As we turned to the State for help, a new summit appeared. Bonnie Mitsui, owner of the scenic 630-acre ranch that straddles the top of Sonoma Mountain, wrote a letter to the State Coastal Conservancy, a park funding agency. I’ll give you a free trail easement across 1.5 miles of my property, she said, if you’ll complete the trail connection from Lafferty to Jack London State Park. Her conditions mean the State will need to buy a 500 foot strip and a ten-foot triangle, and take over the opening of Lafferty Park to the public.

 

With this wonderfully generous offer from Ms. Mitsui (who years ago *gave* the development rights on her ranch to the Nature Conservancy), Lafferty has attracted the interest of California State Parks. While the State *does* have bond money available, the budget crisis requires that it look for projects that are high-value and low-cost, especially those that connect existing parklands for human and wildlife corridors. The London-Mitsui-Lafferty Trail, 97% already in public ownership or donated, meets these criteria.

 

But Bonnie’s trail is more than just a link. It's a breathtaking landscape. It's views of Mt. St. Helena, Hood Mountain, the Mayacamas, Carquinez Strait, Mt. Diablo, Oakland and the City, complement Lafferty's famous views to the South and West. Towering Black Oaks and flower-filled pastures complete the picture. Add that to Lafferty's many-tiered meadows and woodlands embracing Adobe Creek canyon, and you have an unmatchable addition to the State Park System. See it at www.laffertypark.org.

 

What could make this yet another false summit? Pfendler’s lawyers are already threatening the State agencies, raising tired and phony issues like the “need” for a $4 million road overhaul. To put that lie to rest, a Friends of Lafferty Park volunteer and Ph.D traffic engineer submitted a comprehensive analysis and recommendation for improvements to the County. It emphasizes “traffic calming” techniques – inducing safe travel at lower speeds. The $100,000 package includes guard rails, reflector strips, and additional signs (like a basic speed limit, which is currently lacking!) The State has indicated it would consider funding improvements of this magnitude.

 

Making the final push, to the true Lafferty summit, is about will power—*political* will power.
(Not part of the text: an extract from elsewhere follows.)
within about 0.8 eV, as often high as low. MgO's was about 3 eV too low, and that of an oxide of Al and Ti 1.5 eV too high. So a change in the barrier for electrons between insulators was no better than predicting none.", "caveats": ["By our own rule, a cell is partly crystallised if its cations' strongest Bragg peak is over half a perfect crystal's. Glassy ones have 0.15 to 0.4 of it, and some lie between.", "The hybrid's gaps of these glasses can miss those of real films by about 2 eV either way. Silica's is 9.9 eV against a measured 8.9 (Afanas'ev and Stesmans, 2000), and MgO's barriers on GaN are 2.3 eV for holes and 0.1 for electrons, against a measured 1.2 and 2.8 (Supardan and colleagues, 2019)."], "quench_ps": 13.8, "partly_crystallised": false, "strongest_bragg_peak_of_the_cations": 0.154, "barriers_ev": {"electrons": 4.139, "holes": 1.527}, "r2scan_gap_at_one_k_point_ev": 1.092, "largest_force_left_ev_angstrom": 0.077, "structure_from_learned_potential": {"lattice_angstrom": [[9.567, 5.524, 0.0], [-9.567, 5.524, 0.0], [0.0, 0.0, 48.165]], "sites_fractional": [["Ga", 0.0038, 0.5015, 0.581], ["Ga", 0.1667, 0.8386, 0.5833], ["Ga", 0.0021, 0.0001, 0.5814], ["Ga", 0.1662, 0.3344, 0.5823], ["Ga", 0.3296, 0.6715, 0.5815], ["Ga", 0.3504, 0.179, 0.5842], ["Ga", 0.5089, 0.5239, 0.5823], ["Ga", 0.656, 0.8177, 0.5824], ["Ga", 0.5096, 0.0073, 0.5827], ["Ga", 0.6717, 0.3454, 0.581], ["Ga", 0.8444, 0.6718, 0.5815], ["Ga", 0.8306, 0.1659, 0.5796], ["N", 0.1657, 0.6723, 0.5684], ["N", 0.3402, 0.0059, 0.5711], ["N", 0.1748, 0.1703, 0.5711], ["N", 0.3321, 0.5025, 0.5698], ["N", 0.5001, 0.836, 0.5693], ["N", 0.5064, 0.351, 0.5693], ["N", 0.6803, 0.6707, 0.5672], ["N", 0.827, 0.9937, 0.57], ["N", 0.6692, 0.1764, 0.5683], ["N", 0.8397, 0.5039, 0.5682], ["N", 0.0033, 0.8392, 0.5677], ["N", 0.0002, 0.3315, 0.5682], ["Ga", 0.1665, 0.6679, 0.5283], ["Ga", 0.3339, 0.0005, 0.5296], ["Ga", 0.1685, 0.1673, 0.5293], ["Ga", 0.3333, 0.5, 0.5287], ["Ga", 0.5002, 0.8339, 0.5286], ["Ga", 0.5006, 0.3359, 0.5287], ["Ga", 0.6686, 0.6669, 0.5276], ["Ga", 0.8321, 0.9979, 0.5288], ["Ga", 0.6665, 0.1679, 0.528], ["Ga", 0.834, 0.5006, 0.5281], ["Ga", 0.0002, 0.8336, 0.528], ["Ga", 0.0003, 0.3335, 0.5279], ["N", 0.0, 0.5, 0.5153], ["N", 0.1667, 0.8333, 0.5153], ["N", 0.0, 0.0, 0.5153], ["N", 0.1667, 0.3333, 0.5153], ["N", 0.3333, 0.6667, 0.5153], ["N", 0.3333, 0.1667, 0.5153], ["N", 0.5, 0.5, 0.5153], ["N", 0.6667, 0.8333, 0.5153], ["N", 0.5, 0.0, 0.5153], ["N", 0.6667, 0.3333, 0.5153], ["N", 0.8333, 0.6667, 0.5153], ["N", 0.8333, 0.1667, 0.5153], ["Ga", 0.0, 0.5, 0.4747], ["Ga", 0.1667, 0.8333, 0.4747], ["Ga", 0.0, 0.0, 0.4747], ["Ga", 0.1667, 0.3333, 0.4747], ["Ga", 0.3333, 0.6667, 0.4747], ["Ga", 0.3333, 0.1667, 0.4747], ["Ga", 0.5, 0.5, 0.4747], ["Ga", 0.6667, 0.8333, 0.4747], ["Ga", 0.5, 0.0, 0.4747], ["Ga", 0.6667, 0.3333, 0.4747], ["Ga", 0.8333, 0.6667, 0.4747], ["Ga", 0.8333, 0.1667, 0.4747], ["N", 0.1667, 0.6667, 0.4614], ["N", 0.3333, 1.0, 0.4614], ["N", 0.1667, 0.1667, 0.4614], ["N", 0.3333, 0.5, 0.4614], ["N", 0.5, 0.8333, 0.4614], ["N", 0.5, 0.3333, 0.4614], ["N", 0.6667, 0.6667, 0.4614], ["N", 0.8333, 1.0, 0.4614], ["N", 0.6667, 0.1667, 0.4614], ["N", 0.8333, 0.5, 0.4614], ["N", 0.0, 0.8333, 0.4614], ["N", 1.0, 0.3333, 0.4614], ["Ga", 0.1667, 0.6667, 0.4208], 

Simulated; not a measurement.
{"formula": "BiGaRuO6", "space_group": "P4_2nm", "property": "relaxed structure and formation energy", "method": {"name": "r²SCAN", "program": "dft", "known_error": "On oxides and halides in our tests, it missed measured formation enthalpies by 0.07 eV per atom and volumes by 1% on average. Its competing phases and elements may have used any of our builds. Put on one zero, their energies agreed within 0.13 meV per atom in nine of ten, but about one magnetic run in fifty ended in another state."}, "notes": ["A learned potential took the relaxation's first steps, and DFT finished it. No distortion of lower symmetry was looked for, except any that an order of spins or orbitals brings, so the crystal may be unstable against one.", "The values with spin–orbit coupling rest on a further run, with no atom moved and the spins started along c. All the others leave it out. In our tests on four compounds of Pb, formation energies lay 0.12 eV per atom below measured enthalpies on average without the coupling, and 0.03 below with it.", "The hull is built from a list of measured and predicted phases of these elements, in the same method. Most of those were relaxed by a learned potential and then loosely by DFT, which in a few left the potential's cell as it was.", "In our tests the cohesive energies of 22 transition metals missed by 0.4 eV per atom on average, and a compound carries its elements' errors in proportion.", "Without spin–orbit coupling, which lowers free atoms of Tl, Pb, Bi and Po, the cohesive energy is too high.", "A label such as O1 counts that element's sites, in the structure's order.", "Our list of phases has no other structure of this formula, so none was compared.", "Its gap is called direct or indirect in the zone of the magnetic cell, which is twice as large as the crystal's primitive cell and folds its bands.", "The magnetic orders were compared without spin–orbit coupling, which is strong on Ru, and can change which is lowest.", "r²SCAN can choose the wrong magnetic order, or give one to a crystal that really has none."], "caution": "Some of these results are doubtful; see the notes after them.", "structure": {"cell": {"a": 4.68, "c": 9.48}, "sites": [["Bi", "2a", 0, 0, 0], ["Ga", "2a", 0, 0, 0.3314], ["Ru", "2a", 0, 0, 0.6664], ["O", "4c", 0.1785, 0.1785, 0.498], ["O", "4c", 0.1974, 0.1974, 0.8185], ["O", "4c", 0.2023, 0.2023, 0.1757]], "relaxed_in": "r²SCAN", "before_relaxation": {"source": "a calculated one from the Alexandria database", "space_group": "P4_2nm", "cell": {"a": 4.783, "c": 9.607}, "sites": [["Bi", "2a", 0, 0, 0], ["Ga", "2a", 0, 0, 0.3308], ["Ru", "2a", 0, 0, 0.6658], ["O", "4c", 0.175, 0.175, 0.4983], ["O", "4c", 0.1974, 0.1974, 0.8126], ["O", "4c", 0.2042, 0.2042, 0.177]]}}, "values": {"formation_energy_eV_per_atom": -1.335, "energy_above_hull_meV_per_atom": 42, "cohesive_energy_eV_per_atom": 4.5, "band_gap_eV": 0.26, "gap_is_direct": false, "least_direct_gap_eV": 0.31, "density_g_per_cm3": 7.61, "volume_Å3_per_atom": 11.53, "magnetic_order": "antiferromagnetic", "kind_of_order_is_decided_in_this_method": true, "net_moment_μB_per_formula_unit": 0.0, "formation_energy_with_spin_orbit_eV_per_atom": -1.282, "band_gap_with_spin_orbit_eV": 0.27, "dimensions_of_bonding": 3, "is_polar": true, "nearest_neighbours_Å": {"Ru–O": 1.95, "Ga–O": 1.97, "Bi–O": 2.13}, "neighbours": {"Bi": "6 O (2 at 2.13, 2 at 2.14 and 2 at 2.16 Å) [BiO₆ octahedron, angles 74 to 104°]", "Ga": "6 O (2 at 1.97, 2 at 1.99 and 2 at 2.01 Å) [GaO₆ octahedron, angles 74 to 101°]", "Ru": "6 O (2 at 1.95, 2 at 1.97 and 2 at 1.99 Å) [RuO₆ octahedron, angles 73 to 101°]", "O1": "1 Ga at 1.97 Å, 1 Ru at 1.99 Å and 1 Bi at 2.13 Å", "O2": "1 Ru at 1.95 Å, 1 Ga at 2.01 Å and 1 Bi at 2.16 Å", "O3": "1 Ru at 1.97 Å, 1 Ga at 1.99 Å and 1 Bi at 2.14 Å"}, "shortest_distances_of_other_pairs_Å": {"Bi–Ga": 3.14, "Bi–Ru": 3.16, "Ga–Ru": 3.18}, "lowest_mixture_of_other_formulas": [{"formula": "BiRuO4", "space_group": "P2_1/c", "share_of_atoms": 0.667, "formation_energy_eV_per_atom": -1.193, "structure_is_from": "Alexandria"}, {"formula": "Ga2O3", "space_group": "C2/m", "share_of_atoms": 0.278, "formation_energy_eV_per_atom": -2.087, "structure_is_from": "the Materials Project"}, {"formula": "O2", "space_group": "C2/m", "share_of_atoms": 0.056, "formation_energy_eV_per_atom": -0.028, "structure_is_from": "the Materials Project"}], "energy_above_that_mixture_meV_per_atom": 42}, "notes_on_the_results": {"notes": ["Through its 6 O, Bi shares edges with 1 Ga and 1 Ru, and corners with 4 Ga and 4 Ru. Through its 6 O, Ga shares edges with 1 Bi and 1 Ru, and corners with 4 Bi and 4 Ru. Through its 6 O, Ru shares edges with 1 Bi and 1 Ga, and corners with 4 Bi and 4 Ga.", "The formation energy is relative to rhombohedral Bi, α-Ga, hcp Ru and O₂ molecules.", "Spin–orbit coupling changes the gap by at most a third, and on average narrows the direct gaps by under a third of the least one, so the bands are taken not to be inverted by it. Its band edges weren't searched for again with spin–orbit coupling, so its gap with that may be too wide.", "Without a U, the gap in r²SCAN of a compound with moments on an open d shell can be several times too narrow."]}, "run_times": {"relaxation_and_ground_state": ["The learned potential PET-MAD, first guess at the structure, which DFT may not use (18 atoms): 15 s on 4 vCPUs (AMD EPYC).", "r²SCAN single point, 4 runs (18 atoms): from 16 s (128 k-points, light settings) to 27 s (150 k-points, spin-polarised, light settings) on 4 vCPUs (AMD EPYC), summing to 85 s.", "r²SCAN single point, 10 runs (spin-polarised): from 11 s (18 atoms, 128 k-points, light settings) to 58 s (36 atoms, 256 k-points) on 16 vCPUs (AMD EPYC), summing to 3.8 min.", "r²SCAN relaxation, 2 runs (spin-polarised): 23 s (18 atoms, 192 k-points, 7 steps) and 36 s (36 atoms, 75 k-points, 5 steps) on 16 vCPUs (AMD EPYC).", "r²SCAN single point with band energies, 4 runs (36 atoms, spin-polarised): from 17 s (32 k-points, bands at 11 k-points) to 55 s (256 k-points, bands at 34 k-points) on 16 vCPUs (AMD EPYC), summing to 2.7 min.", "r²SCAN+SOC single point with band energies (36 atoms, 32 k-points, bands at 11 k-points): 54 s on 16 vCPUs (AMD EPYC).", "Together these used 2.3 vCPU-hours."]}}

Will the Petaluma City Council be willing to sell Lafferty to the State at a discount from it’s multi-million dollar market value in order to get a cross-mountain park/trail without having to maintain it? Will our Supervisors be convinced to let the State get by with *reasonable* road improvements, as they’ve done elsewhere? Will our State representatives and agencies stand up to Pfendler’s bullying, and put our precious park bond money where it will do the most good?

 

With your influence, I think they will all be convinced. And we will stand on the mountaintop at last.